Robinson v. Kinne, 1 Thomp. & C. 60, was an action under a statute allowing treble damages for waste. • The *44court recognize the rule that prevails in actions for trespass to lands under statutes similar to ours, but say respecting plaintiff's right to increased damages under the statute in question:

CiWe do not see that it was at all material to the case that the defendant claimed to own by another title that portion of the lands on which certain of the trees were cut, and which cutting was found to be waste. The statute in regard to waste does not excuse the defendant from treble damages because he has good reason to believe the land to be his own. The question was whether the locus in quo was in point of fact a part of the dower lands, or whether the defendant was estopped from denying that they were such.”

The case was afterwards taken to the court of appeals, and the rule laid down in the supreme court was approved. 70 N. Y. 147.

The history of this chapter and of this provision fortifies us in the conclusion reached. Sections 1-5, inclusive, of the territorial act of 1828 entitled An act to prevent forcible entries and detainers,” authorized an arrest, a fine, a judgment of restitution, and the recovery of treble damages in an action of trespass. Section 6 of the same act provides that when any person shall willfully and with force hold over, or when any person wrongfully and without force by disseisin shall obtain and continue in possession of any lands, and after demand for possession shall refuse or neglect to quit possession, the owner may have restitution. Section 8 provides that the complainant shall be entitled to an action of trespass and to treble damages. 2 Terr. Laws, 660. In 1830 an amendment provided that when any person shall hold over after the time for which demised, or contrary to the conditions of the lease, or after any rent shall have become due and shall remain unpaid for 20 days, if demand for possession shall have been made, and the tenant shall neglect or refuse for the *45space of 20 days to quit the possession or pay the rent, upon complaint, etc. 3 Terr. Laws, 830. In the Revision of 1838 it was sought by section 6 to embrace the provisions of both section 6 of the law of 1828 and the amendment of 1830, and the words “ willfully and with force” were retained. Rev. Stat. 1838, pp. 490, 492. In the Revision of 1846, however, those words were omitted from the section relating to a tenant holding over. Section 5 of the act of 1828, giving to the “complainant of any forcible entry and detainer” the right to bring trespass and to treble damages, was omitted, and section 8 of the same act, which gave to the complainant under section 6 the right to bring trespass, and to treble damages “from the time of notice given to quit,” was changed so as to be applicable to cases of forcible entries or detainers as well, and incorporated as one of the general provisions of the chapter. Rev. Stat. 1846, pp. 542, 545.

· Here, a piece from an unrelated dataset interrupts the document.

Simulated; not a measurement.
{"material": "amorphous In₀.₆Zn₀.₄O₁.₃ on GaN", "family": "amorphous insulators on GaN and silicon carbide", "design": {"channel": "GaN", "host": "In", "guest": "Zn", "share": 0.4, "nitrogen": 0}, "what": "one periodic stack of amorphous In₀.₆Zn₀.₄O₁.₃ and GaN(0001), with two interfaces", "formula": "Ga120In34Zn23H18N120O83", "method": "Quenched from the melt with the learned potential PET-MAD, and partly relaxed in r²SCAN with the channel's inner planes held. The barriers use this stack's line-up, HSE06 edges for the channel, and dielectric-dependent PBE0 edges for the vibrating glass. The channel is two mirrored halves, whose backs are capped with hydrogen and face each other across a gap.", "check_against_measurements": {"summary": "Barriers for holes were compared with 18 photoemission values from three groups, mostly of simple oxides on GaN. A change of insulator within one group's values was 0.63 eV off, against 1.03 eV for predicting no change, but among the metal oxides alone it was hardly better than predicting no change. Barriers for electrons failed the same check (1.6 eV off, no better than no change), and oxynitrides, the interface's own dipole and the other properties are unchecked.", "properties": {"barrier for holes": {"bar": "missed, with an error in a change of 0.63 eV, where 0.5 was allowed and predicting no change gives 1.03", "least_change_taken_as_resolved": "0.65 eV"}}, "failed": {"barrier for electrons": "an error in a change of 1.63 eV, against a bar of 0.50 and 1.60 for predicting no change"}}, "known_limit": "Against 12 measured cases on GaN and SiC, ten of this method's conduction edges were within about 0.8 eV, as often high as low. MgO's was about 3 eV too low, and that of an oxide of Al and Ti 1.5 eV too high. So a change in the barrier for electrons between insulators was no better than predicting none.", "caveats": ["By our own rule, a cell is partly crystallised if its cations' strongest Bragg peak is over half a perfect crystal's. Glassy ones have 0.15 to 0.4 of it, and some lie between.", "The hybrid's gaps of these glasses can miss those of real films by about 2 eV either way. Silica's is 9.9 eV against a measured 8.9 (Afanas'ev and Stesmans, 2000), and MgO's barriers on GaN are 2.3 eV for holes and 0.1 for electrons, against a measured 1.2 and 2.8 (Supardan and colleagues, 2019)."], "quench_ps": 14.1, "partly_crystallised": false, "strongest_bragg_peak_of_the_cations": 0.261, "barriers_ev": {"electrons": -1.492, "holes": 0.664}, "r2scan_gap_at_one_k_point_ev": 1.543, "largest_force_left_ev_angstrom": 0.066, "structure_from_learned_potential": {"lattice_angstrom": [[9.567, 5.524, 0.0], [-9.567, 5.524, 0.0], [0.0, 0.0, 47.544]], "sites_fractional": [["Ga", 0.9969, 0.4997, 0.589], ["Ga", 0.1648, 0.8305, 0.5906], ["Ga", 0.9978, 0.9984, 0.5903], ["Ga", 0.1637, 0.3296, 0.5895], ["Ga", 0.331, 0.6631, 0.5893], ["Ga", 0.3321, 0.1651, 0.5895], ["Ga", 0.4975, 0.499, 0.5897], ["Ga", 0.665, 0.8322, 0.5905], ["Ga", 0.498, 0.9989, 0.5902], ["Ga", 0.6647, 0.3307, 0.5894], ["Ga", 0.833, 0.6662, 0.5897], ["Ga", 0.8327, 0.1663, 0.5917], ["N", 0.1658, 0.666, 0.5762], ["N", 0.3313, 0.9979, 0.5767], ["N", 0.1647, 0.1636, 0.5764], ["N", 0.3308, 0.4968, 0.5761], ["N", 0.4986, 0.8318, 0.5769], ["N", 0.4982, 0.3324, 0.5764], ["N", 0.6652, 0.6662, 0.5768], ["N", 0.8313, 0.9993, 0.5772], ["N", 0.6659, 0.1642, 0.5768], ["N", 0.8297, 0.4987, 0.576], ["N", 0.9996, 0.8326, 0.5767], ["N", 0.9974, 0.3312, 0.5766], ["Ga", 0.1666, 0.6669, 0.5355], ["Ga", 0.333, 0.9995, 0.5357], ["Ga", 0.1663, 0.1661, 0.5356], ["Ga", 0.333, 0.4995, 0.5354], ["Ga", 0.5001, 0.8333, 0.5358], ["Ga", 0.4998, 0.3333, 0.5355], ["Ga", 0.6666, 0.6668, 0.5357], ["Ga", 0.8331, 0.0002, 0.536], ["Ga", 0.667, 0.1662, 0.5358], ["Ga", 0.8328, 0.5, 0.5354], ["Ga", 0.0003, 0.8334, 0.5357], ["Ga", 0.9993, 0.3327, 0.5357], ["N", 0.0, 0.5, 0.5221], ["N", 0.1667, 0.8333, 0.5221], ["N", 0.0, 0.0, 0.5221], ["N", 0.1667, 0.3333, 0.5221], ["N", 0.3333, 0.6667, 0.5221], ["N", 0.3333, 0.1667, 0.5221], ["N", 0.5, 0.5, 0.5221], ["N", 0.6667, 0.8333, 0.5221], ["N", 0.5, 0.0, 0.5221], ["N", 0.6667, 0.3333, 0.5221], ["N", 0.8333, 0.6667, 0.5221], ["N", 0.8333, 0.1667, 0.5221], ["Ga", 0.0, 0.5, 0.4809], ["Ga", 0.1667, 0.8333, 0.4809], ["Ga", 0.0, 0.0, 0.4809], ["Ga", 0.1667, 0.3333, 0.4809], ["Ga", 0.3333, 0.6667, 0.4809], ["Ga", 0.3333, 0.1667, 0.4809], ["Ga", 0.5, 0.5, 0.4809], ["Ga", 0.6667, 0.8333, 0.4809], ["Ga", 0.5, 0.0, 0.4809], ["Ga", 0.6667, 0.3333, 0.4809], ["Ga", 0.8333, 0.6667, 0.4809], ["Ga", 0.8333, 0.1667, 0.4809], ["N", 0.1667, 0.6667, 0.4674], ["N", 0.3333, 1.0, 0.4674], ["N", 0.1667, 0.1667, 0.4674], ["N", 0.3333, 0.5, 0.4674], ["N", 0.5, 0.8333, 0.4674], ["N", 0.5, 0.3333, 0.4674], ["N", 0.6667, 0.6667, 0.4674], ["N", 0.8333, 1.0, 0.4674], ["N", 0.6667, 0.1667, 0.4674], ["N", 0.8333, 0.5, 0.4674], ["N", 0.0, 0.8333, 0.4674], ["N", 1.0, 0.3333, 0.4674], ["Ga", 0.1667, 0.6667, 0.4263], ["Ga", 0.3333, 1.0, 0.4263], ["Ga", 0.1667, 0.1667, 0.4263], ["Ga", 0.3333, 0.5, 0.4263], ["Ga", 0.5, 0.8333, 0.4263], ["Ga", 0.5, 0.3333, 0.4263], ["Ga", 0.6667, 0.6667, 0.4263], ["Ga", 0.8333, 1.0, 0.4263], ["Ga", 0.6667, 0.1667, 0.4263], ["Ga", 0.8333, 0.5, 0.4263], ["Ga", 0.0, 0.8333, 0.4263], ["Ga", 1.0, 0.3333, 0.4263], ["N", 0.0, 0.5, 0.4128], ["N", 0.1667, 0.8333, 0.4128], ["N", 0.0, 0.0, 0.4128], ["N", 0.1667, 0.3333, 0.4128], ["N", 0.3333, 0.6667, 0.4128], ["N", 0.3333, 0.1667, 0.4128], ["N", 0.5, 0.5, 0.4128], ["N", 0.6667, 0.8333, 0.4128], ["N", 0.5, 0.0, 0.4128], ["N", 0.6667, 0.3333, 0.4128], ["N", 0.8333, 0.6667, 0.4128], ["N", 0.8333, 0.1667, 0.4128], ["Ga", 0.0, 0.5, 0.3716], ["Ga", 0.1667, 0.8333, 0.3716], ["Ga", 0.0, 0.0, 0.3716], ["Ga", 0.1667, 0.3333, 0.3716], ["Ga", 0.3333, 0.6667, 0.3716], ["Ga", 0.3333, 0.1667, 0.3716], ["Ga", 0.5, 0.5, 0.3716], ["Ga", 0.6667, 0.8333, 0.3716], ["Ga", 0.5, 0.0, 0.3716], ["Ga", 0.6667, 0.3333, 0.3716], ["Ga", 0.8333, 0.6667, 0.3716], ["Ga", 0.8333, 0.1667, 0.3716], ["N", 0.1667, 0.6667, 0.3582], ["N", 0.3333, 1.0, 0.3582], ["N", 0.1667, 0.1667, 0.3582], ["N", 0.3333, 0.5, 0.3582], ["N", 0.5, 0.8333, 0.3582], ["N", 0.5, 0.3333, 0.3582], ["N", 0.6667, 0.6667, 0.3582], ["N", 0.8333, 1.0, 0.3582], ["N", 0.6667, 0.1667, 0.3582], ["N", 0.8333, 0.5, 0.3582], ["N", 0.0, 0.8333, 0.3582], ["N", 1.0, 0.3333, 0.3582], ["H", 0.3333, 1.0, 0.3367], ["H", 0.1667, 0.1667, 0.3367], ["H", 0.3333, 0.5, 0.3367], ["H", 0.5, 0.8333, 0.3367], ["H", 0.6667, 0.6667, 0.3367], ["H", 0.6667, 0.1667, 0.3367], ["H", 0.8333, 0.5, 0.3367], ["H", 0.0, 0.8333, 0.3367], ["H", 1.0, 0.3333, 0.3367], ["Ga", 0.0024, 0.5021, 0.001], ["Ga", 0.1689, 0.834, 0.0002], ["Ga", 0.9985, 0.0013, 0.002], ["Ga", 0.1728, 0.3368, 0.0015], ["Ga", 0.3345, 0.6678, 0.0006], ["Ga", 0.3368, 0.17, 0.0003], ["Ga", 0.5024, 0.5001, 0.9982], ["Ga", 0.6638, 0.8326, 0.9987], ["Ga", 0.5019, 0.0028, 0.9986], ["Ga", 0.6669, 0.3323, 0.9991], ["Ga", 0.8343, 0.666, 0.0012], ["Ga", 0.836, 0.1708, 0.9973], ["N", 0.1684, 0.6684, 0.014], ["N", 0.3348, 0.0014, 0.0133], ["N", 0.1681, 0.1668, 0.014], ["N", 0.3393, 0.5039, 0.0139], ["N", 0.5005, 0.8359, 0.013], ["N", 0.503, 0.3356, 0.0133], ["N", 0.6671, 0.6678, 0.0132], ["N", 0.83, 0.0015, 0.0126], ["N", 0.6694, 0.1672, 0.0126], ["N", 0.8334, 0.4983, 0.0136], ["N", 0.0021, 0.8348, 0.0137], ["N", 0.0022, 0.3343, 0.0134], ["Ga", 0.1671, 0.667, 0.0548], ["Ga", 0.3339, 0.0002, 0.0543], ["Ga", 0.1674, 0.1668, 0.0549], ["Ga", 0.3349, 0.5009, 0.0546], ["Ga", 0.5005, 0.8341, 0.0541], ["Ga", 0.5008, 0.3342, 0.0542], ["Ga", 0.6661, 0.6667, 0.0541], ["Ga", 0.832, 0.0004, 0.054], ["Ga", 0.6673, 0.1667, 0.0538], ["Ga", 0.8329, 0.4992, 0.0545], ["Ga", 0.0005, 0.8334, 0.0547], ["Ga", 0.9997, 0.3328, 0.0543], ["N", 0.0, 0.5, 0.0681], ["N", 0.1667, 0.8333, 0.0681], ["N", 0.0, 0.0, 0.0681], ["N", 0.1667, 0.3333, 0.0681], ["N", 0.3333, 0.6667, 0.0681], ["N", 0.3333, 0.1667, 0.0681], ["N", 0.5, 0.5, 0.0681], ["N", 0.6667, 0.8333, 0.0681], ["N", 0.5, 0.0, 0.0681], ["N", 0.6667, 0.3333, 0.0681], ["N", 0.8333, 0.6667, 0.0681], ["N", 0.8333, 0.1667, 0.0681], ["Ga", 0.0, 0.5, 0.1093], ["Ga", 0.1667, 0.8333, 0.1093], ["Ga", 0.0, 0.0, 0.1093], ["Ga", 0.1667, 0.3333, 0.1093], ["Ga", 0.3333, 0.6667, 0.1093], ["Ga", 0.3333, 0.1667, 0.1093], ["Ga", 0.5, 0.5, 0.1093], ["Ga", 0.6667, 0.8333, 0.1093], ["Ga", 0.5, 0.0, 0.1093], ["Ga", 0.6667, 0.3333, 0.1093], ["Ga", 0.8333, 0.6667, 0.1093], ["Ga", 0.8333, 0.1667, 0.1093], ["N", 0.1667, 0.6667, 0.1227], ["N", 0.3333, 1.0, 0.1227], ["N", 0.1667, 0.1667, 0.1227], ["N", 0.3333, 0.5, 0.1227], ["N", 0.5, 0.8333, 0.1227], ["N", 0.5, 0.3333, 0.1227], ["N", 0.6667, 0.6667, 0.1227], ["N", 0.8333, 1.0, 0.1227], ["N", 0.6667, 0.1667, 0.1227], ["N", 0.8333, 0.5, 0.1227], ["N", 0.0, 0.8333, 0.1227], ["N", 1.0, 0.3333, 0.1227], ["Ga", 0.1667, 0.6667, 0.1639], ["Ga", 0.3333, 1.0, 0.1639], ["Ga", 0.1667, 0.1667, 0.1639], ["Ga", 0.3333, 0.5, 0.1639], ["Ga", 0.5, 0.8333, 0.1639], ["Ga", 0.5, 0.3333, 0.1639], ["Ga", 0.6667, 0.6667, 0.1639], ["Ga", 0.8333, 1.0, 0.1639], ["Ga", 0.6667, 0.1667, 0.1639], ["Ga", 0.8333, 0.5, 0.1639], ["Ga", 0.0, 0.8333, 0.1639], ["Ga", 1.0, 0.3333, 0.1639], ["N", 0.0, 0.5, 0.1773], ["N", 0.1667, 0.8333, 0.1773], ["N", 0.0,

The only other complaint relates to a question of interest. The jury assessed the plaintiffs5 damages at $1,669.62, and in answer to a special question as to what amount they found to be the damages of the plaintiffs for being deprived of, the revenues which might have accrued to them if said defendant had not retained possession, they fixed the sum at $156.54. The court entered judgment for single damages only, and struck out the item of interest. In this, we think, the court erred. eIt appears that the defendant, prior to the notice to quit, had been paying a rental of $780 per year in monthly installments, and that rate was agreed upon as the basis of recovery. There is no good reason why, in determining the damages to which plaintiffs are entitled, the element of interest upon installments of rent from the time they became due and payable under the terms of the agreement, which is taken as the basis of recovery here, should not be considered by the jury. Clearly, any computation which would put

*46nothing in the place of interest would not give full compensation, and the jury had the undoubted right, under the circumstances, to adopt the legal rate of interest as the measure of damages.

The judgment will be reversed, and a judgment entered here for treble damages, with interest from the date of the verdict below.

Long, Montgomery, and Hooker, JJ., concurred. Grant, J., did not sit.